Elizabeth Rodrigues:

He doesn't have a research assistant. He's the researcher and the data collector and the data organizer. He says, "Basically, they had a theory and they wanted me to prove it." To avoid that, to avoid reproducing this fixed narrative that had already in placed on the African-American community in Philadelphia, he doesn't refuse to collect data, he doesn't refuse to engage with the empiricist project. He says, "No, you're doing empiricism wrong. I'm going to get all of this data and I'm going to show you how much more complicated it is." Basically, through this data, he's able to show this very heterogeneous African-American community.

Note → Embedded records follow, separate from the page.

Relaxed point defects in Sr2SeBr2 (P-3m1)

Each is one defect in a periodic cell, named by the atoms that it adds and removes. Nearby atoms may have rearranged, and its site needn't be the most stable one. Unless it was free, the lattice is the bulk crystal's, which may come from another functional.

Zr in place of one Sr atom (Br20Se10Sr19Zr, atomic moments summing to 1.2 μB), relaxed in r2SCAN+rVV10:
50
Lattice="11.2319 -3.8909 0 6.7392 3.8909 -9.6295 4.4928 7.7817 9.6295" pbc="T T T"
Sr 13.53 2.6 -7.841
Sr 8.969 2.653 -7.836
Br 16.03 1.492 -6.489
Br 8.645 5.369 -6.498
Br 11.24 1.358 -6.273
Br 11.231 -1.301 -3.438
Br 4.517 2.64 -3.354
Br 13.545 2.588 -3.357
Br 8.965 2.652 -3.367
Br 17.96 2.589 -3.28
Br 11.199 6.458 -3.337
Br 15.747 6.469 -3.338
Sr 11.231 1.291 -1.858
Sr 2.23 1.314 -1.818
Sr 6.742 1.312 -1.766
Sr 13.476 5.185 -1.755
Sr 11.219 9.084 -1.781
Sr 15.732 1.294 -1.707
Sr 8.965 5.193 -1.708
Sr 17.963 5.182 -1.719
Se 11.257 -3.865 -0.032
Se 4.499 0.019 0.017
Se 9.042 0.004 -0.026
Se 13.393 -0.041 -0.008
Se 11.229 3.864 0.019
Se 8.988 7.801 0.049
Se 13.474 7.795 0.023
Se 17.977 7.796 0.036
Se 6.722 3.869 0.071
Se 15.701 3.881 0.068
Zr 11.204 -1.313 1.313
Sr 9.013 2.535 1.826
Sr 13.424 2.535 1.83
Sr 4.434 2.58 1.832
Sr 11.229 6.488 1.805
Sr 15.712 6.497 1.837
Sr 20.253 6.552 1.797
Sr 6.739 6.482 1.851
Br 11.215 0.915 3.149
Br 6.708 1.289 3.377
Br 9.003 5.148 3.376
Br 4.465 5.175 3.39
Br 13.448 5.152 3.366
Br 18.012 5.225 3.365
Br 11.236 9.093 3.362
Br 13.434 2.582 6.283
Br 6.748 6.47 6.274
Br 11.242 6.497 6.3
Sr 8.995 5.191 7.868
Sr 13.524 5.208 7.872

Zr in place of one Sr atom (Br20Se10Sr19Zr, charge -2, atomic moments summing to 1.2 μB), relaxed in r2SCAN+rVV10:
50
Lattice="11.2319 -3.8909 0 6.7392 3.8909 -9.6295 4.4928 7.7817 9.6295" pbc="T T T"
Sr 13.549 2.623 -7.854
Sr 8.932 2.708 -7.862
Br 16.037 1.505 -6.519
Br 8.656 5.391 -6.479
Br 11.218 1.393 -6.315
Br 11.242 -1.293 -3.555
Br 4.487 2.616 -3.341
Br 9.003 2.608 -3.334
Br 13.496 2.56 -3.33
Br 17.958 2.595 -3.259
Br 11.202 6.48 -3.32
Br 15.739 6.482 -3.321
Sr 11.237 1.152 -1.696
Sr 6.743 1.296 -1.738
Sr 15.715 1.275 -1.689
Sr 2.141 1.377 -1.707
Sr 8.977 5.167 -1.713
Sr 13.467 5.165 -1.743
Sr 17.974 5.2 -1.7
Sr 11.226 9.119 -1.737
Se 4.477 0.016 0.018
Se 8.942 0.013 -0.035
Se 13.52 0.012 -0.005
Se 11.228 3.867 0.022
Se 8.983 7.786 0.043
Se 13.486 7.779 0.031
Se 17.979 7.799 0.038
Se 6.744 3.874 0.06
Se 15.705 3.909 0.063
Zr 11.234 -1.279 1.174
Sr 9.023 2.481 1.784
Sr 13.409 2.484 1.79
Sr 4.406 2.581 1.794
Sr 6.725 6.456 1.809
Sr 11.226 6.476 1.78
Sr 15.728 6.508 1.844
Sr 20.275 6.584 1.781
Br 11.219 0.919 3.162
Br 8.993 5.133 3.349
Br 13.449 5.131 3.332
Br 18.045 5.191 3.331
Br 6.705 1.314 3.397
Br 4.476 5.182 3.405
Br 11.242 9.075 3.367
Br 13.434 2.591 6.292
Br 6.753 6.496 6.3
Br 11.235 6.479 6.292
Sr 8.998 5.218 7.901
Sr 13.595 5.263 7.9
Se 4.487 7.762 9.591

Zr in place of one Sr atom (Br20Se10Sr19Zr, charge -1, atomic moments summing to 1.6 μB), relaxed in r2SCAN+rVV10:
50
Lattice="11.2319 -3.8909 0 6.7392 3.8909 -9.6295 4.4928 7.7817 9.6295" pbc="T T T"
Sr 13.557 2.609 -7.842
Sr 8.954 2.687 -7.846
Br 16.031 1.498 -6.502
Br 8.651 5.376 -6.496
Br 11.231 1.37 -6.304
Br 11.237 -1.293 -3.477
Br 4.496 2.611 -3.347
Br 9.015 2.629 -3.342
Br 13.494 2.577 -3.336
Br 17.962 2.593 -3.274
Br 11.207 6.471 -3.32
Br 15.745 6.472 -3.325
Sr 6.749 1.308 -1.765
Sr 11.224 9.105 -1.767
Sr 11.234 1.203 -1.719
Sr 15.715 1.281 -1.716
Sr 2.179 1.353 -1.727
Sr 8.967 5.182 -1.716
Sr 13.474 5.171 -1.749
Sr 17.968 5.182 -1.71
Se 4.493 0.011 0.014
Se 8.944 0.022 -0.041
Se 13.509 0.013 -0.019
Se 11.226 3.876 0.029
Se 13.478 7.788 0.028
Se 17.973 7.792 0.033
Se 6.735 3.878 0.064
Se 15.709 3.891 0.068
Se 8.988 7.792 0.052
Zr 11.222 -1.289 1.189
Sr 9.012 2.504 1.803
Sr 13.413 2.502 1.808
Sr 4.406 2.578 1.805
Sr 6.738 6.472 1.837
Sr 11.229 6.486 1.802
Sr 15.717 6.5 1.841
Sr 20.273 6.583 1.796
Br 11.211 0.92 3.143
Br 13.45 5.134 3.349
Br 18.027 5.218 3.345
Br 6.694 1.306 3.376
Br 8.999 5.131 3.362
Br 4.471 5.175 3.39
Br 11.244 9.087 3.364
Br 13.429 2.592 6.292
Br 6.755 6.5 6.29
Br 11.242 6.481 6.295
Sr 8.992 5.203 7.88
Sr 13.557 5.236 7.901
Se 4.496 7.752 9.585

Zr in place of one Sr atom (Br20Se10Sr19Zr, charge +1, atomic moments summing to 0.7 μB), relaxed in r2SCAN+rVV10:
50
Lattice="11.2319 -3.8909 0 6.7392 3.8909 -9.6295 4.4928 7.7817 9.6295" pbc="T T T"
Sr 13.505 2.593 -7.863
Sr 8.982 2.634 -7.847
Br 16.063 1.518 -6.546
Br 8.623 5.372 -6.526
Br 11.241 1.371 -6.268
Br 11.24 -1.272 -3.441
Br 13.578 2.585 -3.357
Br 4.532 2.695 -3.373
Br 8.952 2.666 -3.371
Br 17.971 2.588 -3.285
Br 11.203 6.435 -3.344
Br 15.753 6.447 -3.344
Sr 2.271 1.299 -1.921
Sr 11.237 1.335 -1.902
Sr 6.73 1.337 -1.782
Sr 11.211 9.037 -1.788
Sr 15.759 1.321 -1.695
Sr 8.97 5.199 -1.695
Sr 13.483 5.181 -1.75
Sr 17.955 5.169 -1.705
Se 11.233 -3.729 -0.019
Se 9.118 -0.067 -0.018
Se 13.334 -0.084 0.02
Se 4.489 0.023 -0.012
Se 11.23 3.855 0.031
Se 13.466 7.802 0.026
Se 17.989 7.803 0.013
Se 6.725 3.862 0.078
Se 15.701 3.876 0.088
Se 8.992 7.806 0.064
Zr 11.231 -1.299 1.327
Sr 4.46 2.558 1.837
Sr 9.001 2.557 1.83
Sr 13.436 2.573 1.843
Sr 11.23 6.494 1.829
Sr 15.713 6.504 1.845
Sr 20.229 6.531 1.802
Sr 6.738 6.48 1.886
Br 11.216 0.88 3.112
Br 6.726 1.262 3.368
Br 9.008 5.141 3.396
Br 4.446 5.15 3.383
Br 13.453 5.162 3.398
Br 18.007 5.234 3.39
Br 11.239 9.124 3.353
Br 13.439 2.522 6.263
Br 6.714 6.438 6.264
Br 11.194 6.543 6.271
Sr 13.468 5.183 7.714
Sr 8.983 5.171 7.849

Zr in place of one Sr atom (Br38Se19Sr37Zr, charge +2), relaxed in r2SCAN+rVV10:
95
Lattice="2.2464 -11.6726 -9.6295 -8.9856 -7.7817 9.6295 -15.7247 3.8909 0" pbc="T T T"
Sr -6.718 -9.106 -7.868
Sr -0.02 -12.949 -7.848
Sr -11.202 -9.06 -7.828
Sr -2.231 -9.122 -7.834
Br 0.406 -10.151 -6.55
Br -11.638 -6.26 -6.54
Br -4.461 -10.401 -6.282
Br -13.478 -10.295 -6.303
Br -8.979 -10.339 -6.267
Br -6.754 -6.53 -6.262
Br -9.05 -12.954 -3.374
Br -4.397 -12.969 -3.364
Br -17.915 -12.89 -3.365
Br -13.491 -12.933 -3.374
Br -6.727 -9.113 -3.355
Br -2.19 -9.111 -3.387
Br -15.699 -9.032 -3.384
Br -11.25 -9.048 -3.382
Br -9.04 -5.234 -3.416
Br -4.471 -5.21 -3.382
Br 0.048 -5.235 -3.41
Br -11.293 -1.327 -3.405
Br -13.494 -5.192 -3.323
Sr -6.726 -14.187 -1.97
Sr -15.705 -14.26 -1.776
Sr -11.287 -14.22 -1.802
Sr -13.474 -10.354 -1.767
Sr -4.46 -10.359 -1.786
Sr -17.886 -10.326 -1.776
Sr -9 -10.345 -1.788
Sr -11.249 -6.483 -1.753
Sr -6.75 -6.489 -1.823
Sr -2.227 -6.502 -1.804
Sr 0.009 -2.683 -1.813
Sr -9.009 -2.621 -1.839
Sr -4.5 -2.62 -1.812
Sr -15.713 -6.479 -1.726
Sr -13.476 -2.615 -1.741
Se -6.731 -19.172 0.001
Se -8.738 -15.703 0.003
Se -13.429 -15.575 0.009
Se -18.004 -15.542 -0.017
Se -20.447 -11.809 0.018
Se -15.749 -11.688 0.037
Se -11.207 -11.705 0.022
Se -6.733 -11.718 -0.015
Se -17.994 -7.814 0.045
Se -13.481 -7.8 0.039
Se -8.988 -7.776 0.007
Se -4.48 -7.773 -0.013
Se -15.733 -3.879 0.028
Se -11.223 -3.885 0.017
Se -6.749 -3.897 -0.027
Se -2.224 -3.852 -0.004
Se -13.489 0.047 0.016
Se -8.989 -0.007 -0.034
Se -4.442 0.028 -0.043
Zr -6.733 -16.86 1.298
Sr -6.747 -1.309 1.735
Sr -17.968 -13.016 1.826
Sr -13.463 -12.987 1.833
Sr -8.945 -12.958 1.803
Sr -20.251 -9.06 1.823
Sr -11.22 -9.079 1.816
Sr -6.732 -9.052 1.759
Sr -17.975 -5.171 1.821
Sr -13.476 -5.183 1.816
Sr -8.981 -5.179 1.808
Sr -4.492 -5.174 1.776
Sr -15.727 -1.281 1.82
Sr -11.224 -1.289 1.793
Sr -15.724 -9.086 1.851
Br -22.465 -10.846 3.092
Br -11.16 -14.315 3.332
Br -18.035 -10.42 3.343
Br -4.488 -2.549 3.338
Br -13.459 -10.393 3.385
Br -8.941 -10.395 3.356
Br -20.251 -6.489 3.37
Br -15.727 -6.477 3.384
Br -11.227 -6.486 3.394
Br -6.717 -6.481 3.376
Br -17.985 -2.568 3.373
Br -13.469 -2.575 3.361
Br -8.967 -2.564 3.378
Br -15.724 -9.089 6.246
Br -11.186 -9.147 6.243
Br -8.969 -5.172 6.206
Br -13.508 -5.113 6.243
Br -22.501 -5.234 6.253
Br -17.989 -5.163 6.266
Sr -11.276 -6.514 7.634
Sr -22.395 -2.615 7.656
Sr -20.219 -6.512 7.817
Sr -15.738 -6.491 7.806

Zr in place of one Sr atom (Br20Se10Sr19Zr, charge +2), relaxed in HSE06:
50
Lattice="11.2319 -3.8909 0 6.7392 3.8909 -9.6295 4.4928 7.7817 9.6295" pbc="T T T"
Sr 9.002 2.619 -7.831
Sr 13.499 2.564 -7.845
Br 16.137 1.549 -6.551
Br 8.549 5.408 -6.538
Br 11.244 1.363 -6.253
Br 11.233 -1.277 -3.404
Br 4.515 2.728 -3.358
Br 11.205 6.379 -3.355
Br 13.605 2.579 -3.341
Br 17.995 2.594 -3.272
Br 8.921 2.659 -3.343
Br 15.76 6.455 -3.324
Sr 2.294 1.282 -1.955
Sr 11.242 1.377 -1.95
Sr 6.685 1.37 -1.78
Sr 11.207 8.958 -1.822
Sr 15.799 1.352 -1.693
Sr 8.973 5.196 -1.671
Sr 13.496 5.18 -1.743
Sr 17.955 5.17 -1.692
Se 11.23 -3.606 0.015
Se 9.23 -0.132 0.019
Se 13.244 -0.141 0.043
Se 4.488 0.029 0.01
Se 11.233 3.843 0.04
Se 13.458 7.814 0.03
Se 17.998 7.81 0.02
Se 6.72 3.852 0.102
Se 15.697 3.871 0.101
Se 8.995 7.816 0.072
Zr 11.232 -1.297 1.298
Sr 11.229 6.509 1.837
Sr 15.7 6.499 1.847
Sr 20.2 6.52 1.819
Sr 4.484 2.54 1.873
Sr 9.019 2.588 1.856
Sr 13.433 2.599 1.856
Sr 6.736 6.49 1.904
Br 11.224 0.797 3.106
Br 6.764 1.238 3.349
Br 11.236 9.156 3.337
Br 4.428 5.141 3.361
Br 9.012 5.154 3.4
Br 13.442 5.17 3.41
Br 17.987 5.246 3.401
Br 13.459 2.503 6.278
Br 6.693 6.424 6.29
Br 11.176 6.581 6.3
Sr 13.419 5.157 7.656
Sr 8.977 5.169 7.861

Zr in place of one Sr atom (Br20Se10Sr19Zr, charge +1, atomic moments summing to 0.7 μB), relaxed in HSE06:
50
Lattice="11.2319 -3.8909 0 6.7392 3.8909 -9.6295 4.4928 7.7817 9.6295" pbc="T T T"
Sr 8.982 2.638 -7.855
Sr 13.513 2.594 -7.871
Br 16.085 1.529 -6.556
Br 8.605 5.378 -6.537
Br 11.244 1.369 -6.286
Br 11.239 -1.275 -3.426
Br 4.531 2.687 -3.351
Br 8.956 2.658 -3.355
Br 13.565 2.584 -3.34
Br 17.967 2.585 -3.276
Br 11.211 6.443 -3.327
Br 15.749 6.453 -3.329
Sr 2.272 1.298 -1.912
Sr 11.233 1.335 -1.892
Sr 6.737 1.331 -1.779
Sr 11.21 9.041 -1.783
Sr 15.753 1.322 -1.696
Sr 8.971 5.2 -1.7
Sr 13.484 5.182 -1.749
Sr 17.956 5.168 -1.708
Se 11.232 -3.718 -0.018
Se 9.128 -0.071 -0.017
Se 13.324 -0.089 0.02
Se 4.493 0.022 -0.015
Se 11.231 3.859 0.028
Se 13.467 7.802 0.02
Se 17.986 7.799 0.014
Se 6.723 3.861 0.078
Se 15.698 3.876 0.087
Se 8.993 7.807 0.063
Zr 11.234 -1.297 1.329
Sr 9.007 2.548 1.824
Sr 4.451 2.554 1.832
Sr 13.43 2.569 1.84
Sr 11.233 6.494 1.824
Sr 15.71 6.503 1.837
Sr 20.231 6.536 1.8
Sr 6.738 6.484 1.881
Br 11.216 0.856 3.106
Br 11.242 9.125 3.339
Br 6.723 1.264 3.351
Br 4.448 5.15 3.365
Br 9.007 5.137 3.376
Br 13.457 5.162 3.389
Br 18.001 5.24 3.378
Br 13.447 2.534 6.281
Br 6.712 6.442 6.282
Br 11.198 6.538 6.284
Sr 13.465 5.186 7.727
Sr 8.983 5.173 7.852

Zr in place of one Sr atom (Br20Se10Sr19Zr, atomic moments summing to 1.2 μB), relaxed in HSE06:
50
Lattice="11.2319 -3.8909 0 6.7392 3.8909 -9.6295 4.4928 7.7817 9.6295" pbc="T T T"
Sr 13.529 2.604 -7.846
Sr 8.968 2.651 -7.849
Br 16.039 1.497 -6.518
Br 8.638 5.364 -6.516
Br 11.24 1.356 -6.288
Br 11.23 -1.298 -3.426
Br 8.969 2.648 -3.352
Br 4.512 2.632 -3.332
Br 13.536 2.593 -3.342
Br 17.955 2.585 -3.266
Br 11.209 6.465 -3.316
Br 15.741 6.472 -3.32
Sr 11.232 1.293 -1.853
Sr 2.221 1.314 -1.802
Sr 6.749 1.308 -1.763
Sr 11.222 9.092 -1.774
Sr 15.722 1.294 -1.705
Sr 8.968 5.193 -1.71
Sr 13.479 5.183 -1.749
Sr 17.964 5.182 -1.718
Se 11.25 -3.861 -0.022
Se 4.502 0.019 0.011
Se 9.052 0 -0.017
Se 13.388 -0.036 -0.007
Se 11.229 3.865 0.018
Se 8.99 7.797 0.046
Se 13.475 7.791 0.017
Se 17.976 7.796 0.037
Se 6.721 3.871 0.067
Se 15.703 3.881 0.066
Zr 11.214 -1.313 1.317
Sr 9.012 2.532 1.821
Sr 13.422 2.533 1.826
Sr 4.425 2.578 1.822
Sr 6.739 6.485 1.847
Sr 11.234 6.489 1.8
Sr 15.709 6.496 1.83
Sr 20.256 6.548 1.793
Br 11.212 0.909 3.125
Br 6.702 1.292 3.362
Br 9.003 5.148 3.359
Br 4.468 5.172 3.376
Br 13.451 5.151 3.358
Br 18.007 5.23 3.354
Br 11.242 9.093 3.353
Br 13.441 2.588 6.301
Br 6.749 6.473 6.286
Br 11.243 6.491 6.315
Sr 8.993 5.192 7.872
Sr 13.528 5.209 7.88

Zr in place of one Sr atom (Br20Se10Sr19Zr, charge -1, atomic moments summing to 1.6 μB), relaxed in HSE06:
50
Lattice="11.2319 -3.8909 0 6.7392 3.8909 -9.6295 4.4928 7.7817 9.6295" pbc="T T T"
Sr 8.955 2.678 -7.852
Sr 13.55 2.61 -7.846
Br 16.031 1.498 -6.534
Br 8.652 5.372 -6.532
Br 11.231 1.362 -6.311
Br 11.234 -1.294 -3.48
Br 4.49 2.607 -3.331
Br 9.018 2.62 -3.324
Br 13.482 2.582 -3.319
Br 17.968 2.598 -3.261
Br 11.216 6.473 -3.305
Br 15.735 6.475 -3.305
Sr 6.747 1.301 -1.767
Sr 11.226 9.109 -1.766
Sr 11.233 1.194 -1.709
Sr 15.709 1.284 -1.721
Sr 2.167 1.357 -1.717
Sr 8.974 5.175 -1.716
Sr 13.472 5.165 -1.741
Sr 17.972 5.191 -1.707
Se 4.488 0.017 0.015
Se 8.942 0.025 -0.028
Se 13.51 0.016 -0.007
Se 11.229 3.874 0.033
Se 8.99 7.787 0.045
Se 13.476 7.782 0.018
Se 17.972 7.792 0.038
Se 11.233 11.639 -0.032
Se 6.734 3.882 0.053
Se 15.714 3.893 0.06
Zr 11.223 -1.29 1.184
Sr 9.009 2.507 1.8
Sr 13.419 2.506 1.809
Sr 4.41 2.581 1.802
Sr 6.737 6.474 1.829
Sr 11.233 6.485 1.798
Sr 15.714 6.5 1.83
Sr 20.271 6.576 1.796
Br 11.21 0.919 3.111
Br 13.455 5.14 3.345
Br 18.015 5.218 3.334
Br 6.694 1.305 3.368
Br 8.997 5.137 3.351
Br 4.478 5.178 3.385
Br 11.245 9.084 3.359
Br 13.437 2.601 6.308
Br 6.759 6.502 6.305
Br 11.245 6.473 6.305
Sr 8.995 5.207 7.887
Sr 13.563 5.243 7.914

Zr in place of one Sr atom (Br20Se10Sr19Zr, charge -2, atomic moments summing to 1.2 μB), relaxed in HSE06:
50
Lattice="11.2319 -3.8909 0 6.7392 3.8909 -9.6295 4.4928 7.7817 9.6295" pbc="T T T"
Sr 13.548 2.625 -7.861
Sr 8.931 2.703 -7.871
Br 16.036 1.503 -6.548
Br 8.659 5.385 -6.511
Br 11.219 1.383 -6.327
Br 11.238 -1.295 -3.583
Br 4.484 2.609 -3.316
Br 9.01 2.6 -3.313
Br 13.483 2.567 -3.306
Br 11.213 6.483 -3.298
Br 15.731 6.484 -3.299
Br 17.961 2.598 -3.242
Sr 11.236 1.129 -1.685
Sr 6.748 1.29 -1.735
Sr 15.708 1.278 -1.69
Sr 2.118 1.389 -1.697
Sr 8.982 5.162 -1.713
Sr 13.469 5.162 -1.734
Sr 17.975 5.205 -1.698
Sr 11.228 9.126 -1.731
Se 4.474 0.019 0.012
Se 8.94 0.015 -0.026
Se 13.523 0.015 0.002
Se 11.23 3.869 0.021
Se 8.983 7.781 0.037
Se 13.485 7.773 0.023
Se 17.978 7.795 0.04
Se 6.744 3.878 0.054
Se 15.709 3.912 0.059
Zr 11.236 -1.276 1.173
Sr 9.023 2.477 1.775
Sr 13.413 2.483 1.787
Sr 4.404 2.584 1.786
Sr 6.722 6.459 1.803
Sr 11.23 6.477 1.777
Sr 15.722 6.506 1.834
Sr 20.277 6.58 1.778
Br 11.219 0.919 3.137
Br 8.992 5.135 3.328
Br 13.453 5.134 3.327
Br 18.033 5.196 3.318
Br 6.702 1.317 3.384
Br 4.483 5.184 3.398
Br 11.243 9.074 3.362
Br 13.439 2.601 6.316
Br 6.756 6.501 6.322
Br 11.236 6.469 6.308
Sr 8.998 5.219 7.909
Sr 13.612 5.277 7.913
Se 4.485 7.759 9.601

No surprise to the African-American community, but a surprise to the white audience who isn't expecting to have time and space devoted not just to those who would be classed as criminals or impoverished, but the working middle class and the upper class and its social structures and to basically say, "The problem here isn't this community. The problem is how this community is met by assumptions about it and legally constrained from employment and real estate ownership." It wasn't quite the outcome they were looking for, but he uses the process of collecting more data to create multiple narratives of African-American life in Philadelphia when his white funders were looking for one specific narrative.

Marshall Poe:

A lot of it's worked because now we have this strong distinction between, I can't remember the word, but essentially survey techniques and ethnography, and he won't have anything to do with that.

Elizabeth Rodrigues:

No.

Marshall Poe:

He's like, "No, we're not doing it that way."

Elizabeth Rodrigues:

Yeah. Yeah. There's a phenomenal book, Alden Morris', The Scholar Denied that has come out within the last five or six years about Du Bois' career. It came out slightly after I had written this chapter, but when I was looking at that book and reading reviews, it's like everything you thought you knew about Du Bois and sociology is wrong. He founded sociology as a discipline in the United States and Morris makes a very compelling case that Du Bois' work was really ahead of its time in terms of his insistence on multiple methods, his insistence on exhaustive data collection, his insistence on long-term data collection. He proposed a plan to collect data about one aspect of African-American life in the United States each year for 10 years and do that for multiple decades to really have this amazing data set that he was thinking, "We don't need a survey. We need long-term, full scale data."

Marshall Poe:

Yeah, that's cool. It's very cool.

Elizabeth Rodrigues:

Yeah.

Marshall Poe:

Well, let's jump to the next person you deal with, and I'm surprised to see his name there, Henry Adams. Why Henry Adams?

Elizabeth Rodrigues:

Henry Adams, yeah. A couple of reasons why Henry Adams. One, because I never felt like I had fully answered the question of, if you're reading The Education of Henry Adams, which is famously autobiography written in the second person, the recurring theme in that book is that he's trying to tell the story of his own education, but in every single chapter he says, the story had not yet begun, or the story had to start over, or no story could be told. For all of its idiosyncrasies, I find something still very compelling about that sense of, "I wanted to have a life story, but the story keeps stopping and I don't know why. I'm always telling the wrong story about my life, because the next chapter disproves the former chapter." He's narrating this sense of not being able to narrate yourself. I found myself just my brain always wondering, what is this investment in the story he's trying to tell and why is it continually frustrated, and why is that the story he's telling? He's telling the story of not being able to tell one.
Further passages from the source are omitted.